Using data from public high schools in Missouri, this study employs a school-level difference-in-differences design to estimate the impact of expanding PLTW course options on program participation, college enrollment, and STEM majoring. The authors combined administrative data from high schools offering PLTW with longitudinal postsecondary records from the National Student Clearinghouse, tracking outcomes for students in more than 500 schools. 

• Treatment schools: 225 schools in which PLTW course availability increased.
• Control schools: 276 schools that did not offer PLTW at all during the study period. 

The authors compared changes in outcomes (like college enrollment and STEM majoring) within the same schools before and after they expanded PLTW course offerings to changes over the same period in similar schools that did not expand PLTW. This design controls for unobserved time-invariant differences between schools and for statewide trends over time, and isolates the effect of PLTW expansion itself. This shows how outcomes changed specifically because a school increased access to PLTW, rather than because of broader changes in education or student populations.

In addition to the difference-in-differences analysis, the authors use an instrumental variables (IV) model to estimate the causal impact of actually participating in PLTW on students’ postsecondary outcomes. Because students who choose to take PLTW courses may already differ from those who do not (for example, in motivation or prior achievement), simply comparing participants and nonparticipants could produce biased estimates.

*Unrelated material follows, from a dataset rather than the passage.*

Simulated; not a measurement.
{"formula": "V2CuGa", "space_group": "Pmmm", "property": "plasma frequency and Fermi velocity", "method": {"name": "r²SCAN", "program": "The DFT code and BoltzTraP2 26.3.1", "known_error": "In our tests on 28 metals, its plasma frequencies missed the measured ones by 13% in the median and were mostly too high, most of all in the magnets Fe and FeSn, at 1.7 and 2.6 times the measured."}, "notes": ["BoltzTraP2 interpolated the bands from 310 irreducible k-points. The sums over the Fermi surface are at 300 K, without spin–orbit coupling. The plasma frequency is Drude's, unscreened. All electrons are taken to have one mean free path λ, which isn't calculated. Correlations that make electrons heavier are left out.", "These are the figures of the magnetic order that is given, and can change much with that order.", "The remaining notes are on the crystal's structure and ground state.", "r²SCAN can give a metal moments that are too large, or that the real one lacks, and can choose the wrong order."], "values": {"plasma_frequency_eV": 3.71, "rms_fermi_velocity_1e5_m_per_s": 3.94, "resistivity_times_mean_free_path_1e-16_ohm_m2": 14.9, "lowest_plasma_frequency_eV": 2.97, "highest_plasma_frequency_eV": 4.13, "resistivity_times_mean_free_path_along_best_axis_1e-16_ohm_m2": 12.6, "resistivity_times_mean_free_path_along_worst_axis_1e-16_ohm_m2": 22.7}, "structure": {"cell": {"a": 2.612, "b": 4.029, "c": 5.084}, "sites": [["V", "2q", 0, 0, 0.2469], ["Cu", "1f", 0.5, 0.5, 0], ["Ga", "1h", 0.5, 0.5, 0.5]], "relaxed_in": "r²SCAN", "starting_structure": "a calculated one from the Alexandria database"}, "ground_state": {"method": "r²SCAN", "program": "dft", "energy_above_hull_meV_per_atom": 37, "magnetic_order": "antiferromagnetic"}, "notes_on_the_results": {"notes": ["The plasma frequency is 4.13 eV along c, 3.94 along a and 2.97 along b, with a root mean square of 3.71. On their own k-mesh, these sums have 0.45 states per eV and atom at the Fermi level.", "The resistivity times λ is 12.6 × 10⁻¹⁶ Ω m² along a, 12.8 along c and 22.7 along b, with a harmonic mean of 14.9."]}, "run_times": {"this_property": ["r²SCAN single point with band energies, 3 runs (8 atoms, 800 k-points, spin-polarised): from 22 s (bands at 310 k-points) to 42 s (bands at 320 k-points) on 16 vCPUs (Intel Xeon), summing to 91 s.", "BoltzTraP2, band interpolation and Boltzmann transport, 2 runs (8 atoms, 12 bands): 10 s (138 irreducible k-points) and 11 s (310 irreducible k-points) on 4 vCPUs (AMD EPYC).", "Together these used 26 vCPU-minutes."]}}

To address this, the researchers use school-level PLTW expansion as an instrument for individual participation. This instrument predicts whether a student has access to and is likely to enroll in PLTW, but it is assumed not to directly affect postsecondary outcomes except through that participation.

KEY FINDINGS

What is the impact of increasing PLTW course availability?
*The following results measure the average impact of offering or expanding PLTW at the school level, so they include all students in treatment schools, whether or not they actually took a PLTW course.

1. When schools make more sections of PLTW courses available, more students choose to take them.
   • When a school added one additional PLTW course section for every 100 students enrolled, the share of students who took a PLTW course increased by about 3 percentage points.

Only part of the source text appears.